Work Package 5: Mitigation measures and decision support framework for stakeholders.

Objectives

  • Identification of catchments in need for implementing mitigation measures against on-site and off-site impacts of water erosion. This includes soil loss, sedimentation, nutrient and SOC depletion on agricultural fields, as well as reduction of surface water quality and risk of flood damage due to high sediment load.
  • Cataloguing available mitigation measures against water erosion and developing a methodology for the assessment and selection of suitable mitigation measures tailored to the conditions of a given catchment by specifically addressing hydrological connectivity.
  • Development of standardised guidelines for practitioners and decision makers for implementing mitigation measures based on disruption of hydrological connectivity across the landscape. Complemented with an appraisal of their beneficial impact and implementation cost, these can be used as decision support tools.
  • Exploring the potential of translating these guidelines into legal standards/regulatory measures, e.g. through national implementations of cross-compliance (GAEC standards), Rural Development Programme actions, and technical standards (e.g. DIN-standard in Germany).

Description of work

Based on the knowledge generated in WP3 and WP4, several agricultural catchments with unsustainable water erosion rates, as defined by Panagos et al. (2020) or regional impact assessment, will be identified across the countries participating in this WP, to cover a diverse range of social and environmental conditions. These catchments will be evaluated considering the perspective of the stakeholders responsible for implementing mitigation measures for: i) identifying suitable mitigation measures to implement (in term of technologies used and location across the landscape) to optimize reduction of on-site as well as off-site impacts of sediment and SOC fluxes through the landscape; ii) evaluate the social and economic barriers for their implementation.

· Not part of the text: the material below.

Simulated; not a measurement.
{"formula": "KUBr5", "space_group": "C2/c", "property": "refractive index and optical absorption", "method": {"name": "r²SCAN+U by independent particles, moved to HSE06's gap, without excitons, local fields, phonons or spin–orbit coupling", "program": "dft", "known_error": "We have no test on magnets, and in our tests on 54 other crystals with direct gaps over 1.2 eV, it missed the refractive index measured below the gap by 3% on average."}, "notes": ["In a magnet one shift for all transitions is crude, and those within an ion's own shell, which colour many such crystals, are missing. With uranium, spin–orbit coupling could lower the edge by anything from almost nothing to about 1.2 eV, and no value from this spectrum is corrected for that. If p, d or f levels of uranium form a band edge, spin–orbit coupling mixes them, which can brighten a weak or forbidden transition, though not one that parity forbids, and can shrink the spread between polarisations. r²SCAN+U misplaces the f levels of uranium, so the transitions from or to them are unreliable.", "Spin–orbit coupling, which is left out, splits a partly filled f shell, and may change the gap and this spectrum markedly.", "The onsets share the error of HSE06's gap. We have no test on such magnets, and in our tests on four magnetic dioxides of actinides HSE06 missed the measured gap by 0.3 eV on average.", "Coordinates of k are in the reciprocal axes of the conventional cell.", "The remaining notes are on the crystal's structure and ground state.", "The ground state's moments on uranium are the spins alone, without the orbital moments that spin–orbit coupling brings. The real moments on uranium, and their order, may be quite different, or they may vanish.", "In our tests on UO₂, CeO₂ and CeF₃, the gap in r²SCAN+U was about 1 to 3 eV too narrow (against the measured gaps in Chen and Kaltsoyannis, J. Phys. Chem. C 126, 11426, 2022; Lukens et al., Chemical Science, 2023; and Itoh et al., Journal of Luminescence, 2009).", "With spin–orbit coupling a gap in r²SCAN+U is usually too narrow, so it needn't be nearer the real one than the gap without.", "r²SCAN+U can choose the wrong magnetic order, or give one to a crystal that really has none."], "caution": "The crystal's structure or ground state is in some doubt; see the notes after the results.", "values": {"refractive_index_at_long_wavelengths": 1.75, "electronic_permittivity": 3.05, "refractive_index_at_589_nm": 1.79, "refractive_index_at_589_nm_by_polarisation": {"at 10° from c": 1.74, "along b": 1.8, "at 34° from a": 1.82}, "birefringence_at_long_wavelengths": 0.073, "birefringence_at_589_nm": 0.086, "abbe_number": 23, "onset_of_direct_absorption_at_1_per_μm_eV": 3.76, "onset_above_band_gap_eV": 0.54, "onset_of_direct_absorption_at_10_per_μm_eV": 4.07, "direct_absorption_at_589_nm_per_μm": 0, "efficiency_of_an_ideal_solar_cell_0.5_μm_thick_by_direct_absorption_percent": 0.6}, "structure": {"cell": {"a": 12.604, "b": 8.614, "c": 11.315, "beta": 113.63}, "sites": [["K", "4e", 0, 0.4712, 0.25], ["U", "4a", 0, 0, 0], ["Br", "4e", 0, 0.0782, 0.25], ["Br", "8f", 0.0873, 0.2948, 1.0042], ["Br", "8f", 0.2176, 0.1167, 0.6236]], "relaxed_in": "r²SCAN+U (U = 1 eV on uranium)", "starting_structure": "a calculated one from the Alexandria database"}, "ground_state": {"method": "r²SCAN+U", "program": "dft", "energy_above_hull_meV_per_atom": 39, "magnetic_order": "antiferromagnetic", "kind_of_order_is_decided_in_this_method": false}, "notes_on_the_results": {"notes": ["Every transition is moved up by 1.35 eV, which makes the least direct gap 3.25 eV, as in HSE06. The band gap in HSE06 is 3.21 eV, and without phonons nothing is absorbed between the two.", "The transition across r²SCAN+U's least direct gap, at the zone-boundary point k = (0, 0, 0.5), is forbidden or nearly so: its Kane energy 2|p|²/m is under 0.01 eV. No transition at that point up to 3.0 eV higher has a mean Kane energy of 1 eV.", "Direct absorption that is under 1 per μm, but can still matter in a thick piece, begins at the least direct gap of 3.25 eV.", "Some polarisation reaches 1 per μm at 3.56 eV, and at 4.10 eV all of them do, a spread of 0.54 eV. The first polarisation lies along b and the last along c, 90° apart. In between, the strongest absorption falls back to 0.03 per μm, at 3.70 eV.", "Up to 10 eV, the mean ε₂, smoothed by 0.1 eV, has peaks of 0.99 at 4.2 eV, 2.1 at 5.9 eV, 2.4 at 6.4 eV and 3.6 at 7.4 eV.", "The remaining notes are on the crystal's structure and ground state.", "The magnetic order is undecided, since the lowest states are too close to rank with confidence.", "The gap depends on the order: in r²SCAN+U and on the same k-points, another state, with a net moment of 2.0 μB per formula unit, has a gap that is 0.14 eV narrower."]}, "run_times": {"this_property": ["HSE06 single point with band energies (14 atoms, 15 k-points, bands at 5 k-points, spin-polarised): 23 min on 16 vCPUs (AMD EPYC).", "HSE06 single point with band energies (14 atoms, 15 k-points, bands at 7 k-points, spin-polarised): 25 min on 32 vCPUs (Intel Xeon).", "PBEsol+U single point, 2 runs (14 atoms, 9 k-points, spin-polarised): 18 s to 3.0 min each on 4 vCPUs (Intel Xeon).", "PBEsol+U search for the lowest filling of the orbitals (14 atoms, 9 k-points, spin-polarised, light settings): 3.5 min on 4 vCPUs (Intel Xeon).", "r²SCAN+U single point with independent-particle optics, 2 runs (14 atoms, 75 k-points, spin-polarised): 2.9 min (1 k-point for the optics, 55 empty bands) and 19 min (118 empty bands, k·p interpolation between the k-points) on 16 vCPUs (Intel Xeon).", "Together these used 26 vCPU-hours."]}}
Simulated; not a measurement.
{"formula": "TaSe2", "space_group": "R3m", "property": "shifts of the vibrations at Γ with pressure", "method": {"name": "harmonic modes at Γ, from force constants by displacements in r²SCAN+rVV10, in cells with 1% less and more volume, with the shape and atoms relaxed, in the same magnetic order", "program": "The DFT code, with our own scripts for the modes and their slopes", "known_error": "We haven't tested a magnet's slopes against measurement, but in 14 insulators without moments, half of 62 measured slopes, all under 10 cm⁻¹ per GPa, were met within 0.4."}, "notes": ["A Grüneisen parameter is −d ln ν/d ln V, and a slope is that times the frequency over the bulk modulus, both at zero pressure and 0 K.", "In our tests, two codes' Grüneisen parameters differed by up to 0.15 for lines above 170 cm⁻¹, and mostly by up to 0.4 for those from 90 to 150, and none under 90 was compared. For a line near 90 cm⁻¹ that pressure softens fast, they were −5.9 and −4.4.", "Polar modes are taken at their transverse frequencies.", "The magnetic order lowers the symmetry, and so splits some lines. Their means are given.", "The values leave out spin–orbit coupling.", "The remaining notes are on the crystal's structure and ground state.", "The ground state's two gaps alone don't show whether spin–orbit coupling has inverted the bands.", "The magnetic orders were compared without spin–orbit coupling, which is strong on Ta, and can change which is lowest.", "r²SCAN+rVV10 can choose the wrong magnetic order, or give one to a crystal that really has none."], "caution": "The crystal's structure or ground state is in some doubt; see the notes after the results.", "values": {"highest_mode_slope_cm-1_per_GPa": 1.3, "highest_mode_gruneisen_parameter": 0.18, "least_gruneisen_parameter_of_modes_from_50_cm-1": 0.18, "modes": [{"frequency_cm-1": 140, "symmetry": "E", "allowed_in": "Raman and infrared", "gruneisen_parameter": 0.6, "slope_cm-1_per_GPa": 2.4, "kinetic_energy_and_motion": "Se 100%"}, {"frequency_cm-1": 213, "symmetry": "E", "allowed_in": "Raman and infrared", "gruneisen_parameter": 0.3, "slope_cm-1_per_GPa": 1.8, "kinetic_energy_and_motion": "Se 53%, Ta 47%"}, {"frequency_cm-1": 240, "symmetry": "A1", "allowed_in": "Raman and infrared", "gruneisen_parameter": 0.5, "slope_cm-1_per_GPa": 3.3, "kinetic_energy_and_motion": "Se 100%"}, {"frequency_cm-1": 260, "symmetry": "A1", "allowed_in": "Raman and infrared", "gruneisen_parameter": 0.18, "slope_cm-1_per_GPa": 1.3, "kinetic_energy_and_motion": "Se 53%, Ta 47%; stretches Ta–Se"}], "bulk_modulus_GPa": 36, "percent_change_of_axes_for_1_percent_of_volume": {"a": 0.13, "c": 0.74}}, "measured": ["Measured on TaSe2 (phase not stated): bulk modulus 44 GPa."], "structure": {"cell": {"a": 3.452, "c": 19.481}, "sites": [["Ta", "3a", 0, 0, 0], ["Se", "3a", 0, 0, 0.2479], ["Se", "3a", 0, 0, 0.419]], "relaxed_in": "r²SCAN+rVV10", "starting_structure": "a calculated one from the Materials Project"}, "ground_state": {"method": "r²SCAN+rVV10", "program": "dft", "energy_above_hull_meV_per_atom": 0, "magnetic_order": "antiferromagnetic"}, "notes_on_the_results": {"notes": ["A separate calculation of its harmonic spectrum, by frozen waves, found no imaginary mode at its own wavevectors.", "The remaining notes are on the crystal's structure and ground state.", "In its magnetic order, a distortion shifts atoms by up to 0.01 Å, which is averaged out in the structure that is given.", "Calculated moments can open a gap as narrow as this crystal's in one that is really a metal, as r²SCAN's do in TaSe₂, though a real gap may also be wider."]}, "run_times": {"this_property": ["r²SCAN+rVV10 relaxation in a fixed cell, 7 runs (12 atoms, 180 k-points, spin-polarised): from 66 s (1 step) to 4.5 min (7 steps) on 16 vCPUs, summing to 18 min.", "r²SCAN+rVV10 finite-difference Γ-point phonons with their ground state, 3 runs (12 atoms, 180 k-points, spin-polarised): 29 to 68 min each on 16 vCPUs (AMD EPYC), summing to 2.2 h.", "Together these used 39 vCPU-hours."]}}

These strategies will emphasize both field-scale measures to reduce on-site damages and actions at the catchment scale to minimise hydrological and sediment connectivity and thus off-site damages. The latter include sediment, nutrient and SOC inputs to watercourses as well as muddy floods threatening infrastructure and nature conservation areas. The selection of the most appropriate mitigation strategies, among those identified by WP1 and appraised by WP3 and 4, will be based on participatory evaluation methods that consider technical and economic aspects as well as social acceptance tailored to different local conditions (e.g., climate, soils, crops, farm size and productivity). With this, a standardised framework for regionally adapted guidelines is developed that support model users, practitioners and decision makers across member states. Furthermore, WP5 will highlight pitfalls and backlogs of existing EU and national policies and present potential solutions to translate our proposed guidelines into regulatory and technical standards.